He was born in 1741 (or 1742) at Torpenhow, England. At age 14 he moved to Whitehaven to take up an apprenticeship as a carpenter for a shipbuilder.[1] In 1770, Brocklebank established a shipyard at Sheepscutt (Sheepscot), which is near Portland, Maine.[2] He brought with him his wife Anne, to whom he had been married only one year, and their baby daughter Sarah.[1]

At Sheepscot he built five ships, one per year. When the American Revolution commenced, he took his family and his newest vessel, Castor, launched in early 1775 and not yet fully fitted out, and sailed home to Britain.[1]

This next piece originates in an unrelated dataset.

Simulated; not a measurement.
{"material": "Mo₂B on Ge(001)", "family": "metallic compounds on silicon and germanium", "design": {"semiconductor": "Ge", "face": "(001)", "contact": "Mo2B"}, "name": "Mo₂B on Ge(001)", "semiconductor": "Ge", "semiconductor_face": "(001)", "contact": "Mo2B", "contact_structure": "relaxed from COD 1511240", "contact_space_group": "I4/mcm", "spin": "none, so any magnetic order is left out", "terminating_element": null, "segregated_element": null, "method": "Periodic cells of alternating semiconductor and contact, each with two interfaces and its own orientation of the contact, which takes the strain. The learned potential PET-MAD chose each cell's endings and arrangement. Our DFT code then relaxed all but the semiconductor's middle in r²SCAN (PAW, 480 eV). A barrier joins r²SCAN's Fermi level to the bulk's HSE06 band edges through the electrostatic potential in that middle, with spin–orbit coupling in the valence edge. It and the interface energy are means of the cell's two interfaces. The interface energy is against the bulk semiconductor and the strained contact, whose strain energy is the learned potential's, at the chemical potentials given, which are in the middle of any range that is left free, and against the pure element for any added atoms. That with no reservoir has each cell at the potentials that favour it least, of those that the two crystals allow. A relaxation has settled once its forces are under 0.12 eV/Å and the next step promises under 0.03 eV, or once they are under 0.35 eV/Å and two steps have gained under 0.03 eV.", "check_against_measurements": {"summary": "This method failed its comparison with measurements on such contacts. Against published barriers of 12 compound contacts on Si and Ge, half of them sputtered nitrides and most with one reading, it was 0.30 eV off (root mean square). The difference between two contacts was 0.36 eV off, which is worse than the 0.26 eV of predicting none, and had the right sign in only 7 of 18 pairs that differ by 0.2 eV or more. Three of the nitrides, including the worst miss, had an amorphous layer at the interface, which the calculation lacks, but it fails without them too. SiGe and interface energies are unchecked. So these values are this method's, and aren't known to be a real contact's.", "properties": {}}, "known_limit": "In the comparison with measurements, six of the seven contacts on Ge whose electron barriers were calculated under 0.35 eV measure 0.49 to 0.60 eV. So a low calculated electron barrier on Ge, or a high one for holes, is probably not a real contact's.", "notes": ["every interface is clean and at 0 K; the search lets the outer 3 to 4 Å of each crystal mix, which for a reactive metal can take up most or all of the contact, as that may be only 11 Å thick", "the search is short and can miss the lowest arrangement, and the barriers have no image lowering or band bending", "the k-mesh is shifted to leave out the zone's centre, so states at a band's very edge aren't sampled; a negative barrier means that the Fermi level lies in the band, and its size is rough", "VASP supplied the band edges' small steps from the k-mesh to the true extrema, and the spin–orbit shift"], "caution": "Some of these results are doubtful; see the notes after them.", "electron_barrier_eV": 0.59, "hole_barrier_eV": 0.06, "hse06_band_gap_eV": 0.65, "interface_energy_J_per_m2": 1.54, "interface_energy_with_no_reservoir_J_per_m2": 1.71, "values_are": "means over the cells", "cells_without_a_result": 0, "barrier_standard_error_eV": 0.07, "barrier_standard_error_is": "from the 0.14 eV by which such a contact's cells usually scatter", "chemical_potentials_against_the_elements_eV":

Castor and other vessels in a choppy sea; Thomas Luny, 1802, National Maritime Museum

In 1779 he received a letter of marque and became a privateer, using Castor, reportedly a brig of 220 tons (bm),[2] that he armed with 20 guns.[3] When Castor was lost near Jamaica in 1781,[3] he had the firm of Spedding & Co. build a second Castor.[1] This was probably the Castor launched in 1782 that traded as far as Bengal and served until 1808, though Brocklebank apparently sold her in 1791 or 1792. Spedding & Co. also built the ship Precedent and the brig Cyrus for Brocklebank. In addition, Brocklebank purchased several ships from Stockdale & Co.

Brocklebank was able to restart his shipbuilding firm in 1785 (or 1788). Here he built some 25 (or 27) vessels. By 1795 he had built up a fleet of eleven vessels of a total burthen of 1,750 tons (bm).[2]

Brocklebank died in 1801. His two sons then took over the firm, which they renamed Thomas and John Brocklebank; later it became Thos. and Jno. Brocklebank.[2]